For fans of:  Riley Adams

Zoe Chase took her friends and family by surprise when she quit her banking job, cashed in her 401(k), and bought a run-down diner. She also purchased a food truck with the thought that she could use the proceeds from her mobile kitchen to fund the renovation of her stationary one. In a city full of lunch wagons, though, it’s going to take more than simply good food for Zoe to attract enough customers to turn a profit. And that dead rival food-truck owner she just found sitting in her driver’s seat? He probably isn’t going to help matters…

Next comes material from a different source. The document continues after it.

Machine-learning estimates (not first-principles results):

Crystal & Space group & Method & Remark & Result \\
\hline
Be2 Se3 Zn1(310) surface & Pna2$_1$, no. 33 & ML-r2SCAN+rVV10 & - & E$_{surf}$ 0.59 J/m² \\
lanthanum oxide (01$\bar{1}$1) [P$\bar{3}$m1]/molybdenum disulfide (0001) [P6$_3$/mmc] & - & ML-r2SCAN+rVV10 & this method failed a lab check & W$_{sep}$ 0.42 J/m² \\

Death on Eat Street is the first in J.J. Cook’s new Biscuit Bowl Food Truck Mystery series. I actually wasn't quite sure what to think of this book until I reached the end, largely due to schizophrenic nature of Cook's tale. As you may have surmised from the synopsis, Death on Eat Street finds our heroine estranged from her rich, uptight parents and her rich, uptight boyfriend, largely because they don't understand how Zoe could be so foolish and so reckless as to quit her job, liquidate her assets, and run off to cook for strangers in a dodgy part of town. As it turns out, though, the friends she makes while living in said dodgy part of town prove more loyal, caring, and understanding than she ever could have dreamed. And ultimately, it's Zoe's motley crew of misfits – consisting of a down-on-her-luck cocktail waitress, a homeless chef, a disgraced former ADA, and her crazy swamp-dwelling uncle – that make this book worth reading. These characters are unique, well developed, and never seem to behave quite as you'd expect, and the relationships they share are tender, sweet, and refreshingly non-traditional.

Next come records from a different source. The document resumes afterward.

Estimates, from a fitted model

For each compound: ML-estimated highest Γ-point phonon frequency [THz]; ML-estimated linear coefficient of thermal expansion [10⁻⁶/K]; ML-estimated volume per atom [Å³]
Cs2CdGeO4: 22.7, 16.1, 19.7
BS0.9Se0.1 [R-3m]: 30.8, 9.2, 14.6
Cs2RbMn(CN)6: 63.5, 20.3, 22
TbKTe2: 4.56, 18.1, 35
Na2PdCl6 (disodium hexachloropalladate): 10.3, 36.2, 24
HoB2O2: 38.9, 7.0, 10.9
Rb2PtCl4 (rubidium tetrachloroplatinate(II)): 9.77, 44.2, 32
Ca2I6O15: 23.8, 24.3, 15.4
NaSmSe2: 5.37, 17.5, 26
Na3SCl6: 13.8, 34.8, 25
Hf2GeO6: 24.3, 4.9, 10.8
SrTm6CrO13: 23.1, 8.9, 13.5
Zn2CdWO6: 24.6, 9.5, 11.8
Mn7V4Br2O16: 25.2, 10.3, 13.5
YTiIn3: 6.52, 14.6, 23
Tl2S3: 11.6, 20.7, 26
Ca2TiO4: 20.8, 12.5, 12.3
NbAgTe2O7: 26.8, 11.1, 14.4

The portions of Death on Eat Street that feature Zoe's parents and boyfriend, however, read like something out of a badly written sitcom. Cook never develops any member of this trio beyond the cardboard cutout stage. Their dialogue is cheesy, the schemes they hatch to bring Zoe back into the fold are absurd, and while Zoe's interactions with them should be fraught with tension and emotion, they instead border on farce. The scenes in which these characters appear stand in stark contrast to the rest of the book, and I likely would have given Death on Eat Street a much higher rating had they been excised completely.

So should you give this book a go? I vote yes. Sure, the mystery itself is somewhat predictable, Cook never successfully convinces the reader that Zoe or any of her friends will be charged with murder, and there are some epic character fails, but if you ask me, the good outweighs the bad significantly enough to make Death on Eat Street worth your while.